Gornick’s (The Odd Woman and the City, 2016) ferocious but principled intelligence emanates from each of the essays in this distinctive collection.
Rereading texts, and comparing her most recent perceptions against those of the past, is the linchpin of the book, with the author revisiting such celebrated novels as D.H. Lawrence's Sons and Lovers, Colette's The Vagabond, Marguerite Duras' The Lover, and Elizabeth Bowen's The House in Paris. Gornick also explores the history and changing face of Jewish American fiction as expressions of "the other." The author reads more deeply and keenly than most, with perceptions amplified by the perspective of her 84 years.
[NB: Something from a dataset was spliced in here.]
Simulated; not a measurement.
{"formula": "CdTiTeO6", "space_group": "P-31c", "property": "orbital make-up of the electronic states", "method": {"name": "r²SCAN, with Löwdin's projections of the states", "program": "our DFT code", "known_error": "In our tests on 61 crystals, our DFT code and VASP agreed within 0.05 eV on a centre and 1 point on a share nine times in ten, but another choice of orbitals often changes a share by 10 to 60% of itself, and typically moves a centre by 0.1 eV, or by 0.3 for an early metal's d and 0.7 for a metal's p."}, "notes": ["Our DFT code projects the states on free atoms' orbitals, made orthogonal by Löwdin's method, and our own script averages over energy, so counts and shares are approximate.", "A shell's centre is the mean energy of the middle 80% of its filled states, over all its element's atoms, and its marks are the means around their 10% and 90% points. Its count includes its share of the bonds, so a formally empty shell has one too.", "What a shell has below the lowest energy that is counted, as in the 2s bands of N, O and F, is left out, so its count can be short.", "In our tests against measurement (in arXiv:1505.05245 and arXiv:2007.11150), r²SCAN put the d states of Zn and Cd 1.6 to 3.2 eV too high.", "Energies are from the valence-band top, and states are counted down to −12 eV, or −17 for Cd 4d and Te 5s. A shell may have gaps between its marks, so its centre is a mean and needn't be a level. Weight in a distant band can pull a mark far out, and the centre too.", "The shares of the highest filled and the lowest empty state are means over any states that are degenerate with them. Those within 0.3 eV can differ, since a flatter band nearby can outweigh that state.", "The rest of the states lies in shells that aren't named, such as most elements' outer s, or in no orbital, as between the atoms. Most metals' empty p shells aren't projected on, so their neighbours' counts and shares take in part of that weight.", "These states are calculated without spin–orbit coupling, which would split Te 5p.", "The remaining notes are on the crystal's structure and ground state.", "The gap in r²SCAN is typically 20 to 30% too narrow, by our tests."], "structure": {"cell": {"a": 5.162, "c": 9.61}, "sites": [["Cd", "2b", 0, 0, 0], ["Ti", "2c", "1/3", "2/3", 0.25], ["Te", "2d", "2/3", "1/3", 0.25], ["O", "12i", 0.0059, 0.3727, 0.6401]], "relaxed_in": "r²SCAN", "starting_structure": "a calculated one from the Alexandria database"}, "values": {"filled_shells": {"Cd 4d": {"electrons_per_atom": 9.9, "centre_eV": -5.78, "lower_mark_eV": -6.4, "upper_mark_eV": -4.0}, "Ti 3d": {"electrons_per_atom": 1.9, "centre_eV": -2.9, "lower_mark_eV": -5.4, "upper_mark_eV": -1.1}, "Te 5s": {"electrons_per_atom": 0.7, "centre_eV": -9.1, "lower_mark_eV": -9.2, "upper_mark_eV": -7.4}, "Te 5p": {"electrons_per_atom": 1.2, "centre_eV": -5.09, "lower_mark_eV": -6.3, "upper_mark_eV": -3.5}, "O 2p": {"electrons_per_atom": 5.0, "centre_eV": -2.25, "lower_mark_eV": -5.4, "upper_mark_eV": -0.5}}, "shares_within_0.3_eV_of_the_valence_band_top_percent": {"O 2p": 95, "Cd 4d": 3, "Ti 3d": 1, "the rest": 2}, "shares_within_0.3_eV_of_the_conduction_band_bottom_percent": {"Ti 3d": 56, "O 2p": 17, "Te 5s": 15, "the rest": 11}, "shares_of_the_highest_filled_state_percent": {"O 2p": 93, "Cd 4d": 6, "the rest": 1}, "shares_of_the_lowest_empty_state_percent": {"Ti 3d": 39, "O 2p": 17, "Te 5s": 17, "the rest": 27}}, "ground_state": {"method": "r²SCAN", "program": "our DFT code", "energy_above_hull_meV_per_atom": 0, "magnetic_order": "none"}, "run_times": {"this_property": ["Our DFT code, r²SCAN single point with density of states (18 atoms, 108 k-points, 1,014-point k-mesh for the density of states): 24 s on 16 vCPUs (Intel Xeon)."]}}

Though she was an avatar of "personal journalism" and a former staff writer for the Village Voice—a publication that “had a muckraking bent which made its writers…sound as if they were routinely holding a gun to society’s head”—here, Gornick mostly subordinates her politics to the power of literature, to the books that have always been her intimates, old friends to whom she could turn time and again. "I read ever and only to feel the power of Life with a capital L," she writes; it shows. The author believes that for those willing to relinquish treasured but outmoded interpretations, rereading over a span of decades can be a journey, sometimes unsettling, toward richer meanings of books that are touchstones of one's life. As always, Gornick reveals as much about herself as about the writers whose works she explores; particularly arresting are her essays on Lawrence and on Natalia Ginzburg. Some may feel she has a tendency to overdramatize, but none will question her intellectual honesty. It is reflected throughout, perhaps nowhere so vividly as in a vignette involving a stay in Israel, where, try as she might, Gornick could not get past the "appalling tribalism of the culture.”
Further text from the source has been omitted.